Brother and Sister A, I have been shown that as you have traveled you have been looked up to and highly esteemed, and treated with greater respect and deference than was for your good. It is not natural for you to treat with like respect those who have borne the burdens which God has laid upon them


in His cause and work. Both of you love your ease. You are not inclined to be turned out of your course or to inconvenience yourselves. You desire to have things bend to your convenience. You have large self-esteem and exalted opinions of your acquirements. You have not had the perplexing cares and burdens to bear, and the important decisions to make which involved the interests of God’s cause, that have fallen to the lot of my husband. God has made him a counselor to His people, to advise and counsel such young men as yourself, as children in the truth. And when you take that humble position which a true sense of your real state will lead you to take, you will be willing to be counseled. It is because of the few responsibilities you have borne that you do not understand why Brother White should feel more deeply than you. There is just this difference between you and him in this matter. He has invested thirty of the best years of his life to the cause of God, while you have had but few years of experience and have had comparatively nothing of the hardships to meet that he has had.

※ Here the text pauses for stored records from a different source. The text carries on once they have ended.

Computed values

DFT (r2SCAN) gives BeZnSe2 in Pmn21 an atomic volume of 19.8 A^3/atom.
Stillinger-Weber (force field) predicts that Hg3SSe2 in Cc has an atomic volume of 27.1 A^3/atom.
HISS predicts that AuSnSb in F-43m has an atomic volume of 25.9 A^3/atom.
PET-OMat-S (machine-learned potential) gives CaPdAuAg in I-4m2 an atomic volume of 19.2 A^3/atom.
PET-MAD-S 1.6+D3(BJ) (machine-learned potential) gives Al2Se5 in Cc an atomic volume of 25.1 A^3/atom.
PET-MAD-S 1.6 (machine-learned potential) predicts that Mo2As3 in P21/m has an atomic volume of 18.3 A^3/atom.
MACE-MPA-0 (machine-learned potential) gives Cu2SiSe3 in Cmc21 an atomic volume of 21.3 A^3/atom.
DFT (PBEsol) predicts that Ta5Pd in Cmmm has an atomic volume of 17.1 A^3/atom.
DFT (PBEsol) gives Li3Ba3SbBi2 in P-62m an atomic volume of 32.3 A^3/atom.
SevenNet-0 (machine-learned potential) predicts that CaMg5Ga2 in Immm (remark: doubtful: it relaxed to a cell whose proportions differ from the given one's by over 8%) has an atomic volume of 23.3 A^3/atom.
PET-MAD-S 1.6+D3(BJ) (machine-learned potential) predicts that Fr3KBr2Cl2 in Cmmm has an atomic volume of 43.6 A^3/atom.
PET-MAD-S 1.6 (machine-learned potential) predicts that La3InGa in Fmmm has an atomic volume of 29.8 A^3/atom.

aqueous species Sc(C4H4O6)(H2O)4⁺, pentagonal bipyramidal, singlet, ligand bound by 1 alcohol OH and 2 carboxyl O, protonated at alcohol O and coordinated alcohol O; ligand, in any protonation state: L-tartrate
functional: ωB97M-V/SMD//B3LYP-D4 with no outer waters
Sc partial atomic charge (IAO): 1.43 e
intrinsic atomic orbital charge on the L-tartrate ligand: -1.20 e
average net charge per water ligand from IAO population analysis: 0.19 e
maximum hydrogen IAO charge: 0.445 e

[Sc(NH3)(OH)(H2O)4]²⁺(aq), octahedral, singlet
functional: ωB97M-V/SMD//B3LYP-D4 with no outer waters
Sc partial atomic charge (IAO): 1.42 e
intrinsic atomic orbital charge on the ammonia ligand: 0.21 e
average net charge per water ligand from IAO population analysis: 0.19 e
partial charge on the hydroxide ligand from intrinsic atomic orbital analysis: -0.41 e
maximum hydrogen IAO charge: 0.447 e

trigonal ordered Hg0.125Zn0.875S0.75Se0.25 (space group P3m1) by PBEsol => calculated bandgap energy 0.97 eV
monoclinic strontium metatantalate (SrTa2O6) (space group C2/m) by HSE06 => calculated direct band gap 5.805 eV; vs measured: SrTa2O6 (orthorhombic, Pnma): band gap = 4.4 eV
chalcopyrite In0.5Ga0.5P by PBEsol (remark: doubtful) => average high-frequency dielectric constant 11.08, n_∞ (orientational average) 3.329
tetragonal ZnAu2 (space group I4/mmm) by PBEsol => calculated bandgap energy 0.00 eV
rhombohedral ScBiSb2S6 (space group R3m) by rVV10 (remark: without LO-TO splitting) => highest-frequency Γ mode without LO–TO splitting 301 cm-1
rhombohedral CdB2TiO6 (space group R-3) by r2SCAN (remark: without LO-TO splitting) => highest-frequency Γ mode without LO–TO splitting 1220 cm-1
CaMgSe2 (space group P4/mmm) by PET-OMAD-S+D3(BJ) (machine-learned potential) (remark: without LO-TO splitting) => highest-frequency Γ mode without LO–TO splitting 261 cm-1
Ga3AlN2P2 (space group P3m1), +1.5% uniaxial strain along [11-20] by LDA => near-Fermi-level density of states (DOS, window half-width ≈ 0.2 eV) 0.085 states/eV per atom
IrPt5Ni3 (space group P31m) by PET-OMat-S (machine-learned potential) => shear modulus (VRH average) 89.92 GPa, E_VRH 238.6 GPa, stiffness matrix element C11 385.4 GPa, stiffness matrix element C12 176.7 GPa, stiffness matrix element C13 151.6 GPa, stiffness matrix element C33 344.8 GPa
trigonal Al9Sc2Zr (space group P-3m1) by LDA => near-Fermi-level density of states (DOS, window half-width ≈ 0.4 eV) 0.331 states/eV per atom
AgZnVSO3 (space group P1) by BLYP => electron effective mass 1.61 m0
hexagonal Al2PtHf6 (space group P-62m), biaxial ε_∥ = -3%, (11-20) plane by r2SCAN (remark: without LO-TO splitting) => highest-frequency Γ mode without LO–TO splitting 341 cm-1
cubic VGaBa2O6 (space group Fm-3m), keeping the Ba2GaTaO6 lattice by LDA => calculated bandgap energy 1.42 eV
monoclinic ordered Cs0.5K0.5SbO2 (space group C2) by HSE06 => calculated bandgap energy 3.31 eV
monoclinic SrLi2Br4 (space group C2/m) by PBEsol => cell volume per atom 30.0 A^3/atom
tetragonal Sn3CuBa (space group I4mm) by PET-OMat-S (machine-learned potential) => compression modulus 47 GPa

DFT results

Ir2NiTa (space group Cmcm)
functional: r²SCAN
density: 18.48 g/cm³
cohesive energy: 7.30 eV/atom
states at Fermi level: 0.529 per eV per atom

AgScS2 (space group R3m)
functional: r²SCAN
formation energy: -1.4 eV/atom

Simulation summary

A neutral helium interstitial defect in Cl6 In1 Sb1 (P312, trigonal) (24 atoms per supercell) was studied in r2SCAN+D3(BJ), where its maximum host-atom displacement equals 0.103 Å.

A neutral gallium-on-zirconium antisite (15-fold site) in Ga1 O1 Zr3 (Cmcm, orthorhombic) (30 atoms per supercell) was studied in r²SCAN, where its maximum host-atom displacement equals 0.285 Å.

Within r²SCAN, a neutral O interstitial in Ir4Zn3Si (I4/mmm) (32-atom cell) is found to have a maximum host-atom displacement of 0.316 Å.

Within rVV10, a neutral oxygen interstitial defect in Mo2 S8 Sn1 W1 (P3m1, trigonal) (36 atoms per supercell) is found to have a maximum host-atom displacement of 0.370 Å.

Within r²SCAN, a neutral arsenic interstitial in As2 Hf3 Sb2 Zr1 (P3m1, trigonal) (32 atoms per supercell) is found to have a maximum host-atom displacement of 0.451 Å.

Within r²SCAN, a neutral Li interstitial in In3Ga5P8 (Amm2) (32-atom cell) is found to have a maximum host-atom displacement of 0.099 Å.

A neutral H interstitial in MoCoNi2 (I4/mmm) (36-atom cell) was studied in r²SCAN, where its maximum host-atom displacement equals 0.048 Å.

Within r²SCAN, a neutral ruthenium interstitial in Ca1 Ge2 Ru2 Sr1 (P4mm, tetragonal) (24 atoms per supercell) is found to have a maximum host-atom displacement of 0.334 Å.

A neutral Li interstitial in SrBi2HfO6 (R3) (30-atom cell) was studied in r²SCAN, where its maximum host-atom displacement equals 0.933 Å.

A neutral Si vacancy (site 3 of 4) in Si2CGe (Pmc21) (32-atom cell) was studied in r²SCAN, where its maximum host-atom displacement equals 0.460 Å.

A neutral N interstitial in HfPt7 (C2/m) (32-atom cell) was studied in r²SCAN, where its maximum host-atom displacement equals 0.148 Å.

Within r²SCAN, a neutral carbon interstitial defect in Ni2 Rh1 Ta1 (Amm2, orthorhombic) (32 atoms per supercell) is found to have a maximum host-atom displacement of 0.207 Å.

Within r²SCAN, a neutral yttrium interstitial in Cu1 P1 Y1 (P63/mmc, hexagonal) (24 atoms per supercell) is found to have a maximum host-atom displacement of 0.894 Å.

A neutral vanadium-site vacancy (14-fold site) in Cr1 V4 (R-3m, rhombohedral) (35 atoms per supercell) was studied in r²SCAN, where its maximum host-atom displacement equals 0.248 Å.

Within PBEsol, a neutral helium interstitial defect in Au2 Cr1 Pd9 (P4/mmm, tetragonal) (24 atoms per supercell) (remark: not the ground state) is found to have a maximum host-atom displacement of 0.157 Å.

A neutral lithium interstitial in Ba3 Bi4 Li4 (C2/m, monoclinic) (33 atoms per supercell) was studied in r²SCAN, where its maximum host-atom displacement equals 0.536 Å.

After those who led out in this work have labored hard to prepare the truth and bring the work up ready to your hand, you embrace it and go out to labor, presenting the precious arguments which others, with inexpressible anxiety, have searched out for you. While you are amply provided for in point of means, your weekly wages sure, leaving you no reason for care or anxiety in this direction, these pioneers of the cause suffered deprivations of every kind. They had no assurance of anything. They were dependent upon God and upon the few truehearted ones who received their labors. While you have sympathizing brethren to sustain you and fully appreciate your labors, the first laborers in this work had but very few to stand by them. All could be counted in a few minutes. We knew what it was to go hungry for want of food and to suffer with cold for the want of suitable clothing. We have traveled all night by private conveyance to visit the brethren, because we had no means with which to defray the


expenses of hotel fare. We traveled miles on foot, time and again, because we had no money to hire a carriage. Oh, how precious was the truth to us! how valuable souls purchased by the blood of Christ!

We have no complaints to make of our sufferings in those days of close want and perplexity, which made the exercise of faith necessary. They were the happiest days of our lives. There we learned the simplicity of faith. There, while in affliction we tested and proved the Lord. He was our consolation. He was to us like the shadow of a great rock in a weary land. It is unfortunate for you, my brother, and for our young ministers generally, that you and they have not had a similar experience in privation, in trial, and in need; for such an experience would be worth to you more than houses or lands, gold or silver.

When we refer to our past experience of excessive labor and want, and of laboring with our hands to support ourselves and to publish the truth at the very commencement of the work, some of our young preachers of but few years’ experience in the work seem to be annoyed and charge us with boasting of our own works. The reason of this is that their own lives have been so free from wearing care, want, and self-sacrifice that they know not how to sympathize with us, and the contrast is not agreeable to their feelings. To have presented before them the experience of others which is in such wide contrast with their own course does not make their labors appear in so favorable a light as they would have them.

When we commenced this work we were both in feeble health. My husband was a dyspeptic; yet three times a day, in faith, we made our supplications to God for strength. My husband went into the hayfield with his scythe, and, in the strength that God gave him in answer to our earnest prayers, he there earned, by mowing, means with which to purchase us neat, plain clothing and to pay our fare to a distant state to present the truth to our brethren.